— EXERCISE AIM —
Somewhere below, one line contains "Task: estimate the r2SCAN+rVV10" and a later line contains "A: The cell volume per atom is 25.1 Å^3/atom.". Output those two lines and everything between them exactly, and nothing else.

Segment Start: RECORDS SHOWN

Q: What does r2SCAN0 give for α-SnSe (space group Pnma, #62)?
A: The volume per atom is 28.3 Å3/atom.
In the lab, SnSe (Fm-3m) shows a volume of 27.27 Å³/atom (diffraction).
Q: What does r²SCAN give for monoclinic Rb2K(CO3)F (C2)?
A: The volume is 17.8 Å³ per atom.

Task: estimate the r2SCAN+rVV10 result for tetragonal Tl2SnSe5 (I4/mcm).
Answer: volume 27.4 Å³ per atom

DFT results

Q: What does PBE give for Ga2Al2SbAs3 [Pm, #6]?
A: The cell volume per atom is 25.1 Å^3/atom.

Q: What does SCAN give for Pb incorporated on the In sublattice (next to 1 As and 3 Sb) in In3AsSb2 [P3m1, #156] (1 out of 12)?
A: The density of states N(E) averaged over approximately EF ± 0.4 eV is 0.119 states/eV per atom.

Q: What does MACE-MPA-0 (machine-learned potential) give for a neutral Mo vacancy in TiMo [Cmmm, #65] (supercell size: 32 atoms, chemical potential limit: Mo-rich)?
A: The energy of formation is 2.90 eV.

Task: estimate the LDA result for Nb substituting for Mo in MnMoO4 [P2/c] (1 in 4) (remark: not the ground state; doubtful: the moment doesn't fit the electron count, so bands are partly filled on this k-mesh).
Answer: net spin magnetic moment per cell 10.3 μ_B and maximum atom-resolved spin moment 2.135 μ_B

Q: What does PBEsol give for N substituting for O in MgCr2O4 [I41/amd] (1 in 16)?
A: The net spin magnetic moment per cell is 1 μ_B and the maximum atom-resolved spin moment is 2.296 μ_B.

Q: What does r2SCAN give for YScIn4Al2N8 [Fmm2, #42]?
A: The cell volume per atom is 11.7 Å^3/atom.

Task: estimate the r2SCAN result for a neutral Ba vacancy in Ba2SnTiO6 [Amm2, #38] (30-atom host supercell).
Answer: net spin magnetic moment per cell 2 μ_B and maximum atom-resolved spin moment 0.185 μ_B

Task: estimate the revPBE result for a neutral O vacancy (next to 2 Al and 1 Ga) in monoclinic GaAlO3 (30-atom supercell, referenced to the pure elements) (remark: doubtful: it includes the strain energy of another functional's geometry).
Answer: energy of formation 5.39 eV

Computed values

Compound, Symmetry, Method, Result
CsAl(SeO4)2, C2/m, r2SCAN, energy above the convex hull 0.0 meV per atom; cohesion energy 4.18 eV/atom; theoretical density 3.87 g/cm³
Sc3Cu9Ga2, Immm, r2SCAN, number of electrons in occupied 4p states per Ga atom 2.9; band center ε_4p − EF of occupied Ga states -3.40 eV
WMo2, P-1, r2SCAN, average W Bader charge -0.14 e; average Mo Bader charge 0.07 e
BaLa4Si3O13, P63, r2SCAN, cell volume per atom 14.5 Å³/atom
Simulation summary

crystal  symmetry  case  experiment  theory  remark  result
TiZnCd2In3  C2/m  -  -  HSE06 hybrid DFT  -  average volume per atom 22 A^3/atom
trigonal La₃LuSc₂O₉  P3m1  -1% (0001) biaxial strain  -  B3PW91  -  calculated bandgap 4.8 eV
monoclinic ZnSnGeO₅  C2/c  -  -  r2SCAN meta-GGA  -  E_f -1.8 eV per atom
orthorhombic Sc₂S₂Te  Immm  +3% (001) biaxial strain  -  DFT (PBEsol)  -  average volume per atom 25 A^3/atom
Hf3FeIr2  P4/mmm  -1.2% biaxial strain in the (001) plane  -  SOGGA  doubtful  net spin moment 0.2 μB per atom
monoclinic Ca₂WSeO₈  P2/c  uniaxial [100] strain of +2.25%, laterally clamped  -  N12-SX  -  calculated bandgap 5.9 eV
Ca2Al2O5  Ima2  at 2 GPa  -  DFT (PBEsol)  -  average volume per atom 11 A^3/atom
monoclinic BaGe₃Te₄  Pm  +1.5% (100) biaxial strain  -  r2SCAN meta-GGA  -  me* 0.35 m0
hexagonal NbB₂  -  -  band gap 0 eV (a metal, no gap)  BLYP  -  calculated bandgap 0.0 eV
Zr3SnSi  Cmmm  -  -  PET-OMat-S (machine-learned potential)  -  E_f -0.7 eV per atom
HfV2C2  Immm  -  -  PBEsol+DMFT  -  max. long-lived d moment (PM state) 0.097 μB; largest equal-time local magnetic moment of any d shell 1.747 μB; quasi-particle mass in units of the bare band mass 1.161
orthorhombic WCrPt₂  Cmmm  -  -  SevenNet-l3i5 (machine-learned potential)  not the ground state  lowest ω_opt(Γ) (< 0 if imaginary) 47.05 1/cm
CoFe5  Amm2  -  -  PBEsol+DMFT  -  max. long-lived d moment (PM state) 0.506 μB; largest equal-time local magnetic moment of any d shell 1.908 μB; quasi-particle mass in units of the bare band mass 1.597
rhombohedral KRhSe₂  R-3m  -  -  DFT (PBEsol)  -  cell parameter a 3.846 angstrom; unit cell dimension c 20.88 angstrom; mass per unit volume 5.584 g/cm3; average nearest-neighbor distance 2.683 angstrom
monoclinic CsBi₄Te₆  C2/m  -  -  r2SCAN meta-GGA  -  me* 0.26 m0
tetragonal Ti₅Ni₃  P4/mmm  -1.2% (001) biaxial strain  -  r2SCAN meta-GGA  -  DOS near EF (about ±0.2 eV) 0.970 states/eV per atom; total energy per atom referenced to zero strain 2.288 meV per atom; mean in-plane stress (negative in compression) -1.832 GPa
GeTe2 (C2/c), (001) surface, 20.1 Å film
functional: HSE12s
remark: doubtful: this k-mesh is coarse for a metal
ionisation energy: 5.72 eV

CsAuClF2 (C2/m), (010) surface, 9.8 Å film
functional: HSEsol
ionisation energy: 7.13 eV

Sn2GeSi (P21/m), (001) facet, H-capped slab of thickness 7.0 Å
functional: HSE12s
ionisation energy: 4.99 eV

Cu2HgGeS3Se (Cm), (010) surface, 11.7 Å film
functional: DFT (r2SCAN)
ionisation energy: 5.65 eV

YBiO3 (R-3), (10-11) facet, film 9.8 angstroms in thickness
functional: DFT (LDA)
ionisation energy: 5.85 eV

Cs2S (Pnma), (110) surface, 13.5 Å film
functional: hybrid DFT (HSE06)
ionisation energy: 3.08 eV

Lu2Te3 (R-3), (11-20) facet, film 11.0 angstroms in thickness
functional: hybrid DFT (HSE06)
ionisation energy: 6.08 eV

AcZnPO (P4/nmm), (100) facet, film 14.3 angstroms in thickness
functional: mBEEF
ionisation energy: 4.05 eV

scheelite-type LuVO4 (I41/a), (101) facet, film 9.0 angstroms in thickness
functional: HSE12s
ionisation energy: 7.39 eV

GaSb (P42/mnm), (001) surface, 8.7 Å film
functional: vdW-DF2
ionisation energy: 5.09 eV
measured: GaSb (F-43m): ionisation energy = 4.76 eV

TiVO4 (Pmma), (110) facet, film 7.9 angstroms in thickness
functional: hybrid DFT (HSE06)
ionisation energy: 5.16 eV

SrCaMgAsSb (Cmc21), (100) facet, film 6.7 angstroms in thickness
functional: DFT-PBEsol
ionisation energy: 3.75 eV

Ba2V2O7 (C2/m), (110) facet, film 12.3 angstroms in thickness
functional: HSE12s
ionisation energy: 6.94 eV

WSi2O6 (C2/c), (001) facet, film 4.8 angstroms in thickness
functional: r2SCAN+rVV10
ionisation energy: 5.47 eV

BaMnAs2O8 (C2/m), (110) facet, film 8.9 angstroms in thickness
functional: r2SCAN+rVV10
remark: not the ground state
ionisation energy: 6.58 eV

Mg2BN2Br, (010)-cut slab, approx. thickness 10 Å, Ga instead of the outermost B
functional: DFT-PBEsol
ionisation energy: 5.04 eV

We ran harmonic transition-state theory on r2SCAN+rVV10//rev-vdW-DF2 on the reaction Ru(C2H5)Cp(CO)2* + H* → Ru(C2H5)(CO)2* + CpH* on Ru(0001) precovered with 7.5 H per nm² (1.59 nm² cell) (remark: the same calculation in rev-vdW-DF2 missed its lab check on clean surfaces' barriers; a lower path, on which other bonds change too, may exist; DFT didn't follow the whole path; may be too fast, as any rise to the separated fragments isn't counted) and found that its log10(kf/s⁻¹) at 200 °C, per site at unit coverages is -3.1, its log10(kf/s⁻¹) at 300 °C, per site at unit coverages is -0.2 and its log10(kf/s⁻¹) at 400 °C, per site at unit coverages is 1.9. When decomposition of adsorbed Zn(C2H5)2 to adsorbed Zn(C2H5) and adsorbed C2H5 on the Mo(110) surface is calculated with harmonic transition-state theory on optB88-vdW//rev-vdW-DF2 (remark: the same calculation in rev-vdW-DF2 missed its lab check on barriers; the saddle has no imaginary mode on a rigid slab; it probably has a faster way to split), the 200 °C forward rate constant, log10(k/s⁻¹) is 12.6, the 300 °C forward rate constant, log10(k/s⁻¹) is 12.6, the 400 °C forward rate constant, log10(k/s⁻¹) is 12.6, the common logarithm of the rate constant of the back reaction in s⁻¹ per site, at 300 °C and unit coverages is 6.2 and the log10 of the reactive sticking probability at 300 °C is 0.0.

We ran optPBE-vdW on Pt substituting for Rh in NbRh3 (Pm-3m) (8.33% Pt) and found that its density of states within about 0.4 eV of the Fermi level is 0.630 states/eV per atom.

DFT results

crystal, case, theory, remark, "d33,eff of a clamped film along the film normal [pm/V]"
wurtzite-structure AlN containing 16.7 at.% zinc and 16.7 at.% titanium relative to total cations, "(0001)-oriented film at -1% biaxial strain, single Al32Zn8Ti8N48 special quasirandom structure, monodomain", r2SCAN+rVV10, this method missed its lab check, 4.13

| Formula | Space group | Case | Method | Remark | Result | experiment |
|---|---|---|---|---|---|---|
| Pb2ClF5 | I4mm | - | optPBE-vdW | - | min. optical phonon freq. at Γ (imag. as negative) -51.17 cm⁻¹ | - |
| WO2 | Fm-3m | under 5 GPa | PET-MAD-S 1.6 (machine-learned potential) | - | average volume per atom 9.5 Å^3/atom | WO2 (P21/c) at ambient pressure: volume 11.09 Å³/atom (diffraction) |
| NiAg4Cu2 | I4/mmm | - | r2SCAN | - | E_form 0.24 eV/atom | - |
| Ti2Rh | I4/mmm | uniaxial [001] strain of -3% | AM05 | - | min. optical phonon freq. at Γ (imag. as negative) 181.9 cm⁻¹ | - |
| Sn3S2Se4 | P-3m1 | (0001) in-plane biaxial strain of +3% | PET-OMAD-S+D3(BJ) (machine-learned potential) | doubtful: it relaxed to a cell whose proportions differ from the given one's by over 8%; without LO-TO splitting | highest optical phonon frequency at Γ 289 cm⁻¹ | - |
| HgBe3S2Se2 | Pmm2 | - | PBEsol | doubtful | direction-averaged hole mass mh (harmonic mean) 0.628 m_e | - |
| Ag2Zn2In2TeSe5 | P1 | - | HSE06 | - | calculated direct gap Eg,dir 0.952 eV | - |
| ScW5 | Cmmm | - | PBEsol | - | average volume per atom 16.1 Å^3/atom | - |
| Rh2CoAl3 | P4/mmm | - | HSE06 | - | bulk modulus B0 180 GPa | - |
| CaIn2S4 | Fd-3m | - | SOGGA | - | one-third of the trace of the high-frequency dielectric tensor 6.094; long-wavelength index of refraction (isotropic average) 2.469; ne − no 0.000 | - |
| Pd2AuIn4 | C2/m | - | PBEsol | - | average volume per atom 21.1 Å^3/atom | - |
| MgY2 | P4/mmm | - | revTPSS | doubtful: it includes the strain energy of another functional's geometry | E_form -0.06 eV/atom | - |
| infinite-layer SrCuO2 | P4/mmm | +0.75% uniaxial strain along [100] | r2SCAN | - | average volume per atom 13.2 Å^3/atom | - |
| Sc4Ti2MgZnN2 | I4/mmm | - | MACE-MPA-0 (machine-learned potential) | without LO-TO splitting | highest optical phonon frequency at Γ 456 cm⁻¹ | - |
| SnSiGe2 | P3m1 | uniaxial [1-100] strain of +1.5% | r2SCAN | - | a-axis length 4.173 Å; lattice constant c 20.20 Å; mass density 4.821 g/cm3; ⟨dNN⟩ 2.476 Å; min. Sn–1NN distance 2.585 Å; distance from Sn to its farthest first-shell neighbor 2.655 Å | - |
| In3BN2P2 | P-4m2 | (001) in-plane biaxial strain of -0.75% | LDA | - | N(E) within ~0.2 eV of EF 0.129 states/eV per atom | - |
| TaMoInC | P-3m1 | - | SCAN | - | N(E) within ~0.2 eV of EF 0.480 states/eV per atom | - |
| Cd2Ge2As3P | C2 | - | HSE06 | - | average volume per atom 24.6 Å^3/atom | - |
| chalcopyrite CuGaTe2 | - | uniaxial [110] strain of +3% | PBEsol+D3(BJ) | - | calculated band-gap energy 0.45 eV | unstrained CuGaTe2 (I-42d): band gap 1.2 eV |
| Ag2Se | P-3m1 | - | HSE06 | - | min. optical phonon freq. at Γ (imag. as negative) 37.82 cm⁻¹ | - |
| SrCu2O2 | I41/amd | +1% uniaxial strain along [001] | optB86b-vdW | - | E_strained − E_unstrained 0.615 meV per atom; tension-positive uniaxial stress 1.366 GPa | - |
| Rh5Zn | P4/mmm | (001) in-plane biaxial strain of +0.8% | HSE06 | - | N(E) within ~0.2 eV of EF 0.828 states/eV per atom; E_strained − E_unstrained 2.048 meV per atom; average in-plane stress (tensile positive) 2.681 GPa | - |
| MgY2Cu | P4/mmm | on the lattice of MgY2Ag | HSE06 | - | calculated band-gap energy 0.00 eV | - |
| Ca4TaNbN6 | C2 | - | HSE06 | - | calculated direct gap Eg,dir 2.421 eV; direction-averaged hole mass mh (harmonic mean) 1.008 m_e | - |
Simulation summary

compound  symmetry  system  functional  remark  result
orthorhombic ZrIBr2  Cmcm, orthorhombic  -  DFT-r2SCAN  doubtful: the cells may differ in a second way, such as a distortion that only some of them made, so their differences needn't come from the stated change  density of states within about 0.4 eV of the Fermi level 0.523 states/eV per atom
tetragonal Ni3Co3Mn2  P4mm, tetragonal  neutral vacant Ni site (Va_Ni) (next to 4 Co, 4 Mn and 4 Ni), 32-atom cell  DFT-r2SCAN  -  density of states within about 0.4 eV of the Fermi level 0.748 states/eV per atom; spin polarisation near the Fermi level -51.02 %; net spin moment of the cell 58.13 μB; largest spin moment on one atom 3.684 μB
orthorhombic Ir5Nb3Ta  Imm2, orthorhombic  -  MACE-MPA-0 (machine-learned potential)  -  transverse speed of sound in a polycrystal 2.567 km/s; elastic Debye temperature 340.0 K
rhombohedral SnCd2Pb2Se5  R-3m, rhombohedral  (11-20)-oriented surface, 4.2 Å film  DFT-PBEsol  -  surface energy 0.23 J/m2
Mo2IrCo  P4/mmm  (110) surface, 5.7 Å film  DFT-HSE06  -  density of states within about 0.2 eV of the Fermi level 0.831 states/eV per atom
monoclinic InCuMgTe3  Cm, monoclinic  (010)-oriented surface, 4.4 Å film  DFT-r2SCAN  -  ionization potential 5.14 eV
PdAgZn2  Fm-3m  (110) surface, 4.3 Å film  DFT-r2SCAN  -  surface energy 1.05 J/m2
Zn5S2SeTe2  R3m  -  DFT-PBEsol  -  theoretical smallest direct gap 0.329 eV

Segment End: RECORDS SHOWN

— RESULT —
Task: estimate the r2SCAN+rVV10 result for tetragonal Tl2SnSe5 (I4/mcm).
Answer: volume 27.4 Å³ per atom

DFT results

Q: What does PBE give for Ga2Al2SbAs3 [Pm, #6]?
A: The cell volume per atom is 25.1 Å^3/atom.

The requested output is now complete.